WILL-CALL ORDERS: Buyer may arrange for will-call pick up of any order at Dunn Electronics physical site Monday through Friday, 7:30AM-3:30PM PST, with approval. Will-call pick up does not eliminate shipping charges incurred by request for overnight service or other priority services. Will-Call orders may be paid by Credit Card, established Net terms, Cash, or Check, and are subject to the correlating terms which apply to the payment method, as listed on the Purchase Agreement, Terms & Conditions, and Addendum documents provided.
RETURNED CHECKS: Any check returned by the financial institution in control of the account will result in a $30 return check fee against Buyer; this fee is due and payable within 30 calendar days from notice. Any invoice which is affected by the returned check will be due and repayable immediately upon notification to buyer.
GOVERNING LAW: Interpretation and performance shall be governed by Article II of the Uniform Commercial Code as enacted in Oregon and the state to which the goods are to be delivered to the extent such provisions are consistently interpreted. In case of conflict, Oregon law shall apply.

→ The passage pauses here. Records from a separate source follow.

Relaxed structures from a DFT study of a vacancy of Si next to a vacancy of Si in Si (Fd-3m)

They can include metastable forms and reference structures, such as a clean host or a free molecule. Learned potentials proposed many of the starting structures, and made any amorphous part.

A periodic cell (Si254, charge -1, net moment 1 μB), relaxed in DD-r2SCAN (8.5% exact exchange):
254
Lattice="-10.8755 10.8755 10.8755 10.8755 -10.8755 10.8755 10.8755 10.8755 -10.8755" pbc="T T T"
Si 9.518 9.513 -9.513
Si 10.874 8.149 -8.149
Si 6.799 9.51 -6.799
Si 12.236 9.512 -6.782
Si 9.511 12.237 -6.798
Si 10.879 5.441 -5.429
Si 8.16 8.145 -5.439
Si 10.868 10.875 -5.434
Si 6.793 6.757 -4.114
Si 12.238 6.807 -4.059
Si 9.521 9.508 -4.068
Si 6.795 12.236 -4.083
Si 14.949 4.116 -4.045
Si 10.88 2.733 -2.72
Si 16.312 2.733 -2.712
Si 8.159 5.433 -2.727
Si 13.619 5.504 -2.667
Si 5.441 8.133 -2.741
Si 10.897 8.172 -2.689
Si 2.726 10.871 -2.721
Si 8.152 10.873 -2.723
Si 5.437 13.6 -2.724
Si 2.726 16.322 -2.722
Si 9.518 1.365 -1.365
Si 14.949 1.367 -1.36
Si 6.797 4.072 -1.368
Si 12.242 4.104 -1.356
Si 4.08 6.783 -1.373
Si 9.52 6.799 -1.362
Si 1.367 9.515 -1.358
Si 6.794 9.505 -1.369
Si 4.082 12.237 -1.361
Si 9.507 12.231 -1.355
Si 1.375 14.963 -1.359
Si 5.433 0.001 -0.001
Si 10.874 0.002 -0.001
Si 16.308 0.001 -0.001
Si 2.712 2.721 -0.003
Si 8.159 2.721 -0.001
Si 13.594 2.731 0.002
Si 5.439 5.431 -0.005
Si 10.889 5.461 0.01
Si 2.727 8.149 -0.005
Si 8.155 8.155 -0.001
Si 0.01 10.874 0.002
Si 5.44 10.877 -0.001
Si 2.726 13.597 0.005
Si 2.713 19.029 0
Si 4.074 -1.361 1.363
Si 9.518 -1.362 1.362
Si 14.95 -1.362 1.362
Si 1.355 1.361 1.361
Si 6.799 1.356 1.36
Si 12.235 1.364 1.357
Si 17.672 1.364 1.354
Si 4.081 4.07 1.359
Si 9.522 4.087 1.358
Si 14.951 4.098 1.36
Si 1.372 6.788 1.36
Si 6.795 6.794 1.357
Si 12.255 6.839 1.362
Si -1.322 9.497 1.379
Si 4.081 9.517 1.359
Si 9.515 9.515 1.361
Si 1.367 12.234 1.361
Si 6.794 12.245 1.371
Si 4.081 14.961 1.368
Si 1.352 17.663 1.362
Si 5.437 -2.717 2.729
Si 10.874 -2.726 2.727
Si 2.714 -0.002 2.725
Si 8.156 -0.004 2.725
Si 13.588 0 2.722
Si 19.029 0 2.716
Si -0.009 2.726 2.717
Si 5.437 2.711 2.723
Si 10.873 2.72 2.72
Si 16.312 2.729 2.71
Si 2.725 5.428 2.721
Si 8.151 5.433 2.72
Si 13.582 5.449 2.722
Si 0.029 8.144 2.732
Si 10.861 8.147 2.729
Si 5.439 8.157 2.719
Si 2.727 10.881 2.727
Si 8.155 10.877 2.72
Si -0.006 13.586 2.716
Si 5.441 13.617 2.743
Si 2.719 16.317 2.73
Si -1.387 12.216 4.043
Si 4.076 -4.068 4.098
Si 9.508 -4.074 4.098
Si 6.793 -1.356 4.093
Si 12.227 -1.361 4.088
Si 4.076 1.355 4.088
Si 9.516 1.359 4.081
Si 14.959 1.362 4.07
Si 1.357 4.074 4.082
Si 6.794 4.074 4.081
Si 12.234 4.08 4.076
Si -1.361 6.799 4.076
Si 4.079 6.797 4.079
Si 9.504 6.794 4.082
Si 1.372 9.516 4.088
Si 6.795 9.519 4.081
Si 4.08 12.249 4.093
Si 1.354 14.953 4.081
Si -1.368 17.653 4.074
Si 13.594 -2.73 5.434
Si 16.313 -0.002 5.432
Si -2.726 2.726 5.431
Si 2.712 2.712 5.448
Si 8.158 2.718 5.442
Si 13.601 2.722 5.429
Si -0.004 5.438 5.438
Si 5.435 5.436 5.439
Si 10.874 5.439 5.436
Si -2.739 8.168 5.407
Si 2.725 8.154 5.448
Si 8.151 8.156 5.443
Si 13.582 8.153 5.426
Si -0.013 10.876 5.422
Si 5.439 10.88 5.445
Si -2.729 13.578 5.411
Si 5.441 -5.379 5.501
Si 2.731 -2.707 5.468
Si 8.145 -2.708 5.471
Si 5.437 0.004 5.458
Si 10.864 0.001 5.456
Si 2.721 13.616 5.455
Si 9.508 -6.781 6.806
Si 12.229 -4.081 6.798
Si 14.957 -1.368 6.79
Si 4.086 -1.34 6.844
Si 9.494 -1.347 6.834
Si 1.351 1.354 6.812
Si 6.804 1.366 6.81
Si 12.251 1.36 6.789
Si -1.366 4.079 6.797
Si 4.073 4.076 6.799
Si 9.522 4.08 6.796
Si 14.957 4.088 6.788
Si -4.082 6.805 6.783
Si 1.357 6.793 6.801
Si 6.794 6.795 6.802
Si 12.234 6.8 6.795
Si -1.371 9.515 6.782
Si 4.081 9.517 6.805
Si 9.522 9.518 6.789
Si -4.09 12.223 6.775
Si 1.351 12.241 6.791
Si 6.797 12.244 6.803
Si -1.368 14.946 6.782
Si 6.773 -3.979 6.905
Si 13.597 -5.455 8.136
Si 10.909 2.733 8.142
Si -2.726 5.445 8.15
Si -5.439 8.165 8.147
Si -2.721 10.881 8.147
Si -5.439 13.587 8.142
Si 8.147 -5.411 8.174
Si 10.87 -2.716 8.166
Si 2.711 0.003 8.19
Si 8.141 0.029 8.217
Si -0.013 2.717 8.159
Si 5.432 2.714 8.162
Si 2.712 5.428 8.164
Si 8.158 5.433 8.157
Si -0.009 8.159 8.15
Si 5.437 8.152 8.165
Si 10.873 8.156 8.156
Si 2.712 10.879 8.155
Si 8.159 10.876 8.155
Si 5.447 -2.552 8.342
Si 9.518 -9.51 9.511
Si 6.786 -6.775 9.528
Si 12.226 -6.791 9.511
Si 9.489 -4.043 9.535
Si 4.082 1.364 9.512
Si 9.564 1.381 9.495
Si -4.081 4.083 9.515
Si 1.351 4.064 9.522
Si 6.804 4.066 9.51
Si -6.792 6.806 9.514
Si -1.365 6.798 9.515
Si 4.076 6.788 9.521
Si 9.516 6.795 9.517
Si -4.079 9.522 9.511
Si 1.355 9.515 9.514
Si 6.799 9.515 9.519
Si -6.802 12.236 9.509
Si 4.06 -3.967 9.622
Si 1.4 -1.372 9.582
Si 6.766 -1.076 9.791
Si 8.141 2.659 10.847
Si 10.874 -10.875 10.874
Si 8.155 -8.146 10.87
Si 5.434 -5.402 10.887
Si 10.863 -5.422 10.875
Si 8.129 -2.663 10.908
Si -0.003 0.001 10.875
Si -2.723 2.723 10.878
Si 2.712 2.686 10.872
Si -5.438 5.444 10.878
Si -0.007 5.434 10.877
Si 5.437 5.418 10.872
Si 10.864 5.42 10.875
Si -2.722 8.16 10.876
Si 2.714 8.151 10.877
Si 8.156 8.151 10.88
Si 2.804 -2.568 11.074
Si 6.767 1.084 11.952
Si 9.504 -6.782 12.236
Si 1.4 1.294 12.247
Si 4.086 4.032 12.216
Si 9.494 4.042 12.223
Si -1.354 4.068 12.244
Si -4.077 6.799 12.242
Si 1.361 6.783 12.239
Si 6.793 6.783 12.231
Si 6.751 -4.018 12.258
Si 2.804 -0.198 13.444
Si 5.447 2.534 13.427
Si 5.302 -2.633 13.509
Si 8.129 -0.032 13.539
Si 8.137 -5.407 13.584
Si 0.022 2.689 13.58
Si -2.716 5.439 13.606
Si 2.731 5.408 13.583
Si 8.145 5.405 13.583
Si 5.437 8.147 13.593
Si 4.06 1.254 14.843
Si 6.793 -6.782 14.946
Si 4.077 -4.05 14.926
Si 1.379 -1.362 14.912
Si 6.751 -1.382 14.894
Si 6.773 3.971 14.855
Si 1.363 4.059 14.945
Si 4.076 6.778 14.944
Si -1.356 1.362 14.953
Si -4.082 4.114 14.994
Si 2.743 2.667 16.248
Si 5.428 -5.419 16.295
Si 0.013 -0.01 16.291
Si 5.434 -0.011 16.278
Si -2.716 2.727 16.319
Si 0.004 5.429 16.31
Si 5.441 5.374 16.255
Si 1.367 1.356 17.647
Si 4.073 4.045 17.636
Si 4.075 -1.36 17.653
Si 2.719 -0.001 19.02
Si 0.004 2.72 19.018
Si 1.359 -1.357 20.388

A periodic cell (Si254), relaxed in r2SCAN:
254
Lattice="-10.8885 10.8885 10.8885 10.8885 -10.8885 10.8885 10.8885 10.8885 -10.8885" pbc="T T T"
Si 9.53 9.524 -9.524
Si 10.885 8.156 -8.157
Si 6.808 9.52 -6.809
Si 12.251 9.521 -6.786
Si 9.523 12.249 -6.808
Si 8.161 13.613 -5.451
Si 10.895 5.452 -5.426
Si 8.168 8.15 -5.446
Si 10.878 10.885 -5.441
Si 6.797 6.753 -4.13
Si 9.526 9.523 -4.071
Si 6.791 12.251 -4.098
Si 4.085 14.975 -4.086
Si 14.966 4.168 -4.002
Si 12.255 6.825 -4.048
Si 5.442 8.132 -2.756
Si 10.895 2.746 -2.72
Si 16.33 2.75 -2.704
Si 8.164 5.435 -2.734
Si 10.897 8.181 -2.687
Si 2.735 10.883 -2.73
Si 8.14 10.885 -2.737
Si 5.442 13.613 -2.724
Si 2.733 16.346 -2.727
Si 13.635 5.58 -2.598
Si 9.528 1.371 -1.37
Si 14.968 1.374 -1.357
Si 6.801 4.072 -1.378
Si 4.083 6.771 -1.395
Si 9.518 6.809 -1.361
Si 1.379 9.523 -1.364
Si 6.788 9.513 -1.377
Si 4.086 12.251 -1.362
Si 9.473 12.266 -1.378
Si 1.385 14.986 -1.361
Si 12.258 4.124 -1.345
Si 5.442 0.002 -0.003
Si 10.884 0.003 -0.003
Si 16.33 0.003 -0.002
Si 2.717 2.719 -0.007
Si 8.17 2.728 -0.004
Si 13.61 2.739 0.005
Si 5.44 5.429 -0.012
Si 10.897 5.481 0.012
Si 2.737 8.15 -0.015
Si 8.146 8.163 -0.004
Si 0.028 10.888 0.001
Si 5.441 10.889 0
Si 10.816 10.912 -0.023
Si 2.735 13.618 0.006
Si 8.14 13.626 0.004
Si 2.714 19.057 0
Si 4.083 -1.363 1.365
Si 9.53 -1.364 1.365
Si 14.972 -1.364 1.364
Si 1.362 1.355 1.361
Si 6.81 1.359 1.362
Si 12.246 1.367 1.357
Si 17.695 1.368 1.353
Si -1.353 4.086 1.358
Si 4.087 4.068 1.358
Si 9.531 4.099 1.364
Si 14.967 4.107 1.367
Si 1.385 6.79 1.358
Si 6.79 6.798 1.356
Si 12.238 6.863 1.406
Si -1.291 9.504 1.385
Si 4.084 9.527 1.362
Si 9.497 9.528 1.361
Si 1.379 12.253 1.366
Si 6.788 12.266 1.376
Si 4.085 14.986 1.373
Si 1.355 17.688 1.366
Si 5.446 -2.718 2.735
Si 10.886 -2.731 2.733
Si 2.718 -0.009 2.73
Si 8.167 -0.005 2.729
Si 13.603 0.001 2.72
Si 19.051 0 2.717
Si 0.002 2.719 2.722
Si 5.439 2.706 2.727
Si 10.885 2.724 2.722
Si 16.334 2.733 2.712
Si 2.734 5.429 2.724
Si 8.14 5.43 2.723
Si -2.705 5.454 2.725
Si 13.596 5.457 2.729
Si 0.052 8.149 2.739
Si 5.439 8.165 2.724
Si 2.737 10.903 2.739
Si 8.146 10.893 2.726
Si 0.007 13.607 2.723
Si 2.725 16.344 2.74
Si 10.808 8.138 2.751
Si 5.442 13.645 2.756
Si 12.238 9.483 4.026
Si -1.372 12.235 4.049
Si 4.083 -4.066 4.111
Si 9.519 -4.081 4.108
Si 6.804 -1.357 4.101
Si 12.244 -1.365 4.09
Si 4.079 1.35 4.095
Si 9.529 1.361 4.086
Si 14.975 1.365 4.067
Si 1.365 4.075 4.086
Si 6.792 4.069 4.089
Si 12.243 4.086 4.083
Si -1.338 6.804 4.085
Si 4.083 6.803 4.086
Si 9.474 6.783 4.106
Si 14.967 6.805 4.084
Si 1.385 9.531 4.099
Si 6.79 9.533 4.091
Si 4.083 12.284 4.117
Si 9.518 12.25 4.08
Si 1.361 14.98 4.096
Si -1.37 17.669 4.081
Si 13.613 -2.739 5.434
Si 16.327 -0.004 5.429
Si 8.17 2.721 5.448
Si 13.621 2.727 5.431
Si -5.44 5.446 5.443
Si 0.008 5.439 5.45
Si 5.44 5.441 5.448
Si 10.879 5.445 5.444
Si -2.705 8.164 5.436
Si 13.595 8.159 5.432
Si -0.001 10.893 5.433
Si 10.897 10.877 5.408
Si -2.73 13.59 5.41
Si 5.447 -5.364 5.529
Si 2.736 -2.706 5.486
Si 8.155 -2.707 5.486
Si 5.447 0.005 5.468
Si 10.882 0.003 5.46
Si 2.717 2.713 5.454
Si 2.734 8.165 5.46
Si 8.14 8.166 5.459
Si 5.44 10.901 5.459
Si 2.728 13.663 5.493
Si 9.518 -6.788 6.813
Si 12.249 -4.095 6.797
Si 14.974 -1.373 6.791
Si 9.516 -1.35 6.842
Si 1.341 1.363 6.815
Si 6.818 1.368 6.818
Si 12.273 1.362 6.791
Si -1.372 4.088 6.8
Si 4.076 4.082 6.807
Si 9.534 4.082 6.806
Si -4.081 6.815 6.796
Si 1.364 6.803 6.813
Si 6.792 6.8 6.82
Si 12.243 6.806 6.803
Si -1.353 9.531 6.803
Si 4.087 9.531 6.821
Si 9.531 9.525 6.79
Si -4.1 12.233 6.765
Si 1.357 12.265 6.808
Si 6.801 12.267 6.817
Si -1.37 14.964 6.788
Si 6.778 -3.96 6.941
Si 4.09 -1.33 6.863
Si 13.616 -5.492 8.114
Si 10.94 2.744 8.145
Si -2.726 10.895 8.148
Si -5.447 13.593 8.139
Si 8.159 -5.409 8.187
Si 10.895 -2.723 8.17
Si 2.706 0.018 8.196
Si 8.176 0.044 8.224
Si -0.025 2.724 8.165
Si 5.447 2.723 8.167
Si 2.717 5.435 8.176
Si 8.17 5.441 8.167
Si -2.728 5.452 8.164
Si -5.443 8.177 8.156
Si 0.002 8.167 8.17
Si 5.439 8.162 8.183
Si 10.885 8.167 8.165
Si 2.717 10.896 8.17
Si 8.17 10.892 8.161
Si 5.458 -2.502 8.394
Si 9.528 -9.518 9.518
Si 6.789 -6.764 9.544
Si 12.246 -6.808 9.512
Si 9.516 -4.048 9.542
Si 4.079 1.383 9.507
Si 9.606 1.39 9.499
Si -4.097 4.098 9.526
Si 1.341 4.074 9.526
Si 6.818 4.071 9.521
Si -6.802 6.822 9.524
Si -1.366 6.809 9.529
Si 4.079 6.794 9.539
Si 9.529 6.803 9.528
Si -4.082 9.536 9.52
Si 1.362 9.528 9.534
Si 6.811 9.527 9.53
Si -6.809 12.246 9.515
Si 1.355 -1.326 9.589
Si 4.068 -3.855 9.748
Si 6.82 -1.037 9.833
Si 8.176 2.664 10.845
Si 10.884 -10.885 10.886
Si 8.163 -8.148 10.882
Si 5.435 -5.387 10.921
Si 10.888 -5.433 10.884
Si 8.17 -2.661 10.925
Si 2.705 2.693 10.871
Si -0.01 5.441 10.892
Si 5.447 5.42 10.883
Si 10.882 5.429 10.886
Si -5.45 5.459 10.892
Si -2.726 8.172 10.889
Si 2.718 8.159 10.897
Si 8.167 8.16 10.894
Si 2.705 -2.417 11.213
Si 6.82 1.056 11.926
Si 1.355 1.3 12.214
Si 4.09 4.026 12.218
Si 9.517 4.047 12.239
Si 6.804 6.788 12.245
Si 6.819 -4.054 12.268
Si -1.363 4.072 12.255
Si -4.08 6.809 12.257
Si 1.362 6.787 12.257
Si 2.705 -0.325 13.306
Si 5.458 2.494 13.391
Si 8.17 -0.036 13.55
Si 5.446 -2.743 13.632
Si 0.009 2.687 13.597
Si -2.721 5.446 13.627
Si 2.737 5.403 13.595
Si 8.155 5.403 13.596
Si 5.446 8.153 13.607
Si 4.067 1.141 14.744
Si 6.778 3.948 14.849
Si 6.82 -1.379 14.943
Si 6.808 -6.796 14.963
Si 1.366 4.048 14.952
Si -4.091 4.131 15.024
Si 4.083 6.778 14.955
Si 2.747 2.599 16.198
Si 5.435 -0.032 16.276
Si -2.724 2.734 16.342
Si 0.007 5.427 16.325
Si 5.447 5.359 16.253
Si 4.078 4.003 17.609
Si 4.078 -1.367 17.67
Si 1.37 1.345 17.653
Si 2.721 -0.005 19.038
Si 0.006 2.72 19.031
Si 1.358 -1.356 20.41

COMPLETE AGREEMENT: THIS CONTRACT CONTAINS THE COMPLETE AGREEMENT BETWEEN THE PARTIES. ANY ORAL OR WRITTEN REPRESENTATION, WARRANTY, COURSE OF DEALING OR TRADE USAGE NOT CONTAINED OR REFERENCED HEREIN WILL NOT BE BINDING ON SELLER. NO SALES REPRESENTATIVE OF SELLER HAS AUTHORITY OT ALTER, VARY OR WAIVE ANY OF THE FOREGOING STANDARD TERMS AND CONDITIONS. THIS CONTRACT MAY NOT BE MODIFIED OR TERMINATED VERBALLY. NO CLAIMED MODIFICATION, TERMINATION OR WAIVER OF ANY OF ITS PROVISIONS SHALL BE VALID UNLESS IN WRITING SIGNED BY SELLER DULY AUTHORIZED REPRESENTATIVE.